Focus on the Big Picture
When it comes to reading, parents sometimes zero in on just memorizing the letters and letter sounds. Be careful to make sure you’re focusing on the bigger picture when it comes to reading. Recent research shows it may be even more important to understand the story and comprehend what characters are feeling than to just be able to straight memorize words. When introducing a book to your children, make sure to talk about the characters, the setting and the choices that happen within the story. All of these things combine to help children understand that an apple isn’t just a word, but it’s actually a fruit, it can be used in different ways and it can be representative of school or of a season, like fall.
Make the Alphabet Fun
When the Phoenicians were developing our language, they took into account how everything would blend together when we spoke. Taking the time to explain each separate letter and how it ties into your child’s everyday life can make a big impact on how your child learns to read. For more awesome ways to teach the alphabet, check out .
Read Any and Everything!
Learning to read doesn’t begin with a book alone, but instead, with the world around you. Read magazines, recipes, road signs, brand names on foods and more! Use everything around you as a teaching tool to introduce reading. Play board games and do puzzles as a way to connect the mind and body and improve retention.
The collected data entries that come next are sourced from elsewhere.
Simulation summary

scalar-relativistic LDA gives a neutral Br atom interacting with a neutral Mo atom in vacuum (ΔE = E<sub>pair</sub> − ΣE_atom, lowest electronic state identified) (remark: not checked against measurements) an interaction energy at a separation of 0.7 Å of 696.4 eV, an interaction energy at a separation of 0.8 Å of 432.8 eV, an interaction energy at a separation of 0.9 Å of 276.7 eV, an interaction energy at a separation of 1 Å of 178.0 eV, an interaction energy at a separation of 1.1 Å of 114.5 eV and an interaction energy at a separation of 1.2 Å of 73.73 eV.
scalar-relativistic CCSD(T) predicts that a neutral Y atom interacting with a neutral Ba atom in vacuum (ΔE = E<sub>pair</sub> − ΣE_atom, lowest electronic state identified) (remark: not checked against measurements) has an interaction energy at a separation of 1.4 Å of 66.33 eV, an interaction energy at a separation of 1.5 Å of 46.59 eV, an interaction energy at a separation of 1.6 Å of 32.89 eV, an interaction energy at a separation of 1.8 Å of 16.25 eV, an interaction energy at a separation of 2 Å of 7.987 eV and an interaction energy at a separation of 2.6 Å of 0.922 eV.
scalar-relativistic LDA predicts that an isolated pair of neutral K and Lu atoms (lowest electronic state found, relative to the separate atoms) (remark: not checked against measurements) has an interaction energy at a separation of 1.3 Å of 41.35 eV, an interaction energy at a separation of 1.4 Å of 28.71 eV, an interaction energy at a separation of 1.5 Å of 20.00 eV, an interaction energy at a separation of 1.6 Å of 13.97 eV, an interaction energy at a separation of 1.8 Å of 6.897 eV and an interaction energy at a separation of 2 Å of 3.472 eV.
scalar-relativistic Hartree-Fock predicts that an isolated pair of neutral Co and I atoms (lowest electronic state found, relative to the separate atoms) (remark: not checked against measurements) has an interaction energy at a separation of 0.3 Å of 8848.0 eV, an interaction energy at a separation of 0.35 Å of 5970.6 eV, an interaction energy at a separation of 0.4 Å of 4185.5 eV, an interaction energy at a separation of 0.45 Å of 2999.5 eV, an interaction energy at a separation of 0.5 Å of 2141.7 eV and an interaction energy at a separation of 0.6 Å of 1151.9 eV.
scalar-relativistic MP2 predicts that a neutral Cr atom interacting with a neutral Co atom in vacuum (ΔE = E<sub>pair</sub> − ΣE_atom, lowest electronic state identified) (remark: not checked against measurements; less sure, as one determinant describes the pair poorly) has an interaction energy at a separation of 1.8 Å of -0.136 eV and an interaction energy at a separation of 2 Å of -0.156 eV.
scalar-relativistic CCSD(T) predicts that a neutral Sn atom interacting with a neutral Ir atom in vacuum (ΔE = E<sub>pair</sub> − ΣE_atom, lowest electronic state identified) (remark: not checked against measurements) has an interaction energy at a separation of 0.9 Å of 481.5 eV and an interaction energy at a separation of 1 Å of 305.2 eV.
scalar-relativistic ωB97M-V predicts that an isolated pair of neutral Ar and Sc atoms (lowest electronic state found, relative to the separate atoms) (remark: not checked against measurements) has an interaction energy at a separation of 1.8 Å of 5.205 eV, an interaction energy at a separation of 2 Å of 2.539 eV, an interaction energy at a separation of 2.2 Å of 1.296 eV, an interaction energy at a separation of 2.4 Å of 0.723 eV, an interaction energy at a separation of 2.6 Å of 0.450 eV and an interaction energy at a separation of 2.8 Å of 0.298 eV.
scalar-relativistic CCSD(T) gives a neutral He atom interacting with a neutral Fe atom in vacuum (ΔE = E<sub>pair</sub> − ΣE_atom, lowest electronic state identified) (remark: not checked against measurements) an interaction energy at a separation of 1.2 Å of 4.556 eV, an interaction energy at a separation of 1.3 Å of 3.359 eV, an interaction energy at a separation of 1.4 Å of 2.538 eV, an interaction energy at a separation of 1.5 Å of 1.924 eV, an interaction energy at a separation of 1.6 Å of 1.517 eV and an interaction energy at a separation of 1.8 Å of 1.008 eV.
scalar-relativistic LDA gives a neutral C atom interacting with a neutral Nb atom in vacuum (ΔE = E<sub>pair</sub> − ΣE_atom, lowest electronic state identified) (remark: not checked against measurements) an interaction energy at a separation of 0.4 Å of 986.2 eV, an interaction energy at a separation of 0.45 Å of 712.1 eV, an interaction energy at a separation of 0.5 Å of 527.2 eV, an interaction energy at a separation of 0.6 Å of 303.7 eV, an interaction energy at a separation of 0.7 Å of 177.2 eV and an interaction energy at a separation of 0.8 Å of 101.9 eV.
scalar-relativistic CCSD(T) gives a free pair of neutral chlorine atoms (ΔE = E<sub>pair</sub> − ΣE_atom, lowest electronic state identified) (remark: not checked against measurements) an interaction energy at a separation of 1.4 Å of 8.263 eV, an interaction energy at a separation of 1.5 Å of 3.562 eV, an interaction energy at a separation of 1.6 Å of 0.703 eV, an interaction energy at a separation of 1.8 Å of -1.887 eV and an interaction energy at a separation of 2 Å of -2.423 eV.
scalar-relativistic MP2 predicts that an isolated pair of neutral N and Fe atoms (lowest electronic state found, relative to the separate atoms) (remark: not checked against measurements) has an interaction energy at a separation of 0.4 Å of 746.4 eV, an interaction energy at a separation of 0.45 Å of 537.8 eV, an interaction energy at a separation of 0.5 Å of 385.6 eV, an interaction energy at a separation of 0.6 Å of 193.8 eV, an interaction energy at a separation of 0.7 Å of 99.20 eV and an interaction energy at a separation of 0.8 Å of 51.71 eV.
scalar-relativistic r²SCAN gives a neutral I atom interacting with a neutral Xe atom in vacuum (ΔE = E<sub>pair</sub> − ΣE_atom, lowest electronic state identified) (remark: not checked against measurements) an interaction energy at a separation of 0.8 Å of 814.7 eV, an interaction energy at a separation of 0.9 Å of 527.2 eV, an interaction energy at a separation of 1 Å of 346.7 eV, an interaction energy at a separation of 1.1 Å of 234.8 eV, an interaction energy at a separation of 1.2 Å of 163.4 eV and an interaction energy at a separation of 1.3 Å of 116.0 eV.
scalar-relativistic Hartree-Fock gives an isolated pair of neutral Mg and Sc atoms (lowest electronic state found, relative to the separate atoms) (remark: not checked against measurements) an interaction energy at a separation of 2.8 Å of 0.763 eV.
scalar-relativistic Hartree-Fock gives an isolated pair of neutral Ar and Tl atoms (lowest electronic state found, relative to the separate atoms) (remark: not checked against measurements; lacks spin-orbit coupling, which matters here) an interaction energy at a separation of 2.8 Å of 0.496 eV, an interaction energy at a separation of 3 Å of 0.275 eV and an interaction energy at a separation of 3.25 Å of 0.130 eV.
scalar-relativistic CCSD(T) gives a neutral Nb atom interacting with a neutral Os atom in vacuum (ΔE = E<sub>pair</sub> − ΣE_atom, lowest electronic state identified) (remark: not checked against measurements) an interaction energy at a separation of 0.4 Å of 7174.8 eV, an interaction energy at a separation of 0.45 Å of 5017.5 eV, an interaction energy at a separation of 0.5 Å of 3536.7 eV, an interaction energy at a separation of 0.6 Å of 1883.0 eV, an interaction energy at a separation of 0.7 Å of 1079.7 eV and an interaction energy at a separation of 0.8 Å of 635.6 eV.
scalar-relativistic ωB97M-V predicts that a neutral Cu atom interacting with a neutral Lu atom in vacuum (ΔE = E<sub>pair</sub> − ΣE_atom, lowest electronic state identified) (remark: not checked against measurements) has an interaction energy at a separation of 0.8 Å of 398.2 eV, an interaction energy at a separation of 0.9 Å of 232.2 eV, an interaction energy at a separation of 1 Å of 140.1 eV, an interaction energy at a separation of 1.1 Å of 86.02 eV, an interaction energy at a separation of 1.2 Å of 53.20 eV and an interaction energy at a separation of 1.3 Å of 33.05 eV.
scalar-relativistic ωB97M-V predicts that a free pair of neutral scandium atoms (ΔE = E<sub>pair</sub> − ΣE_atom, lowest electronic state identified) (remark: not checked against measurements) has an interaction energy at a separation of 0.5 Å of 906.7 eV, an interaction energy at a separation of 0.6 Å of 536.5 eV, an interaction energy at a separation of 0.7 Å of 318.5 eV, an interaction energy at a separation of 0.8 Å of 189.4 eV, an interaction energy at a separation of 0.9 Å of 119.5 eV and an interaction energy at a separation of 1 Å of 79.53 eV.
scalar-relativistic MP2 gives a neutral Cr atom interacting with a neutral Se atom in vacuum (ΔE = E<sub>pair</sub> − ΣE_atom, lowest electronic state identified) (remark: not checked against measurements) an interaction energy at a separation of 0.4 Å of 2661.7 eV, an interaction energy at a separation of 0.45 Å of 1850.6 eV, an interaction energy at a separation of 0.5 Å of 1327.6 eV, an interaction energy at a separation of 0.6 Å of 745.1 eV, an interaction energy at a separation of 0.7 Å of 452.1 eV and an interaction energy at a separation of 0.8 Å of 280.2 eV.
scalar-relativistic ωB97M-V gives a neutral Mn atom interacting with a neutral Ga atom in vacuum (ΔE = E<sub>pair</sub> − ΣE_atom, lowest electronic state identified) (remark: not checked against measurements) an interaction energy at a separation of 0.25 Å of 8256.0 eV, an interaction energy at a separation of 0.3 Å of 5353.8 eV, an interaction energy at a separation of 0.35 Å of 3674.4 eV, an interaction energy at a separation of 0.4 Å of 2550.3 eV, an interaction energy at a separation of 0.45 Å of 1754.0 eV and an interaction energy at a separation of 0.5 Å of 1236.0 eV.
scalar-relativistic MP2 gives an isolated pair of neutral Sc and Sb atoms (lowest electronic state found, relative to the separate atoms) (remark: not checked against measurements) an interaction energy at a separation of 0.6 Å of 1041.4 eV, an interaction energy at a separation of 0.7 Å of 609.7 eV, an interaction energy at a separation of 0.8 Å of 381.0 eV, an interaction energy at a separation of 0.9 Å of 250.1 eV, an interaction energy at a separation of 1 Å of 168.9 eV and an interaction energy at a separation of 1.1 Å of 114.8 eV.
scalar-relativistic PBE0 predicts that an isolated pair of neutral Zr and Au atoms (lowest electronic state found, relative to the separate atoms) (remark: not checked against measurements) has an interaction energy at a separation of 0.35 Å of 10621.1 eV, an interaction energy at a separation of 0.4 Å of 7308.8 eV, an interaction energy at a separation of 0.45 Å of 5113.2 eV, an interaction energy at a separation of 0.5 Å of 3628.0 eV, an interaction energy at a separation of 0.6 Å of 1966.7 eV and an interaction energy at a separation of 0.7 Å of 1144.5 eV.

By making these real world connections, your actually providing the building blocks to language learning.
Visit the Library
Local libraries are just plain awesome. With special programs for children several times during the week and with whole book sections devoted solely to children, the library provides a fun and safe space for every child. As soon as your child can understand, get them a library card and explain to them what it means to borrow a book. Not only will they be introduced to an endless supply of their favorite books, they’ll gain independence and learn life skills. Visiting the library at a young age will help instill that positive love of learning and make it easier to read in the long run.
Embrace Online Reading
Today, it’s easier than ever to teach your child to read and most of the credit goes to the advancements we’ve made in modern technology. With reading apps and websites that help guide your child as they meet developmental goals that help with reading. Not only will your child be playing and having a great time, he’ll also be learning at a warp speed.
Partner with Schools
Your school and your child’s teacher is the best way to help develop language skills. If your child’s teacher sends home a weekly spelling test or asks you to become a member of an online learning system, you should agree. If your school has a “Read 25 books” drive, you should shoot to read even more. Though some tasks like staying on top of homework or waking up early for extra tutoring session can be horrific, they will all get better with time.
Research shows that your child may not even begin to want to read until age 5. Though you may think that intense drills and hours of homework are the answer to teaching your child to read, you’d be wrong. There’s nothing wrong with a child that learns to read later on and studies show it’s much more important for a child to learn to comprehend a story than to read the words. If you do your part to help introduce language, your child will get the hang of it. Learning to read is a complex system that takes time and patience from everyone involved. If you begin talking about your daily activities as you go about them, your children will be more inclined to listen to sound and organize their day accordingly. All of this one-on-one time helps build the connections in your child’s brain that will one day click and embrace reading full-on. Make reading a priority now so that you can set up your child for a lifetime of traveling anywhere their heart desires. Happy Reading!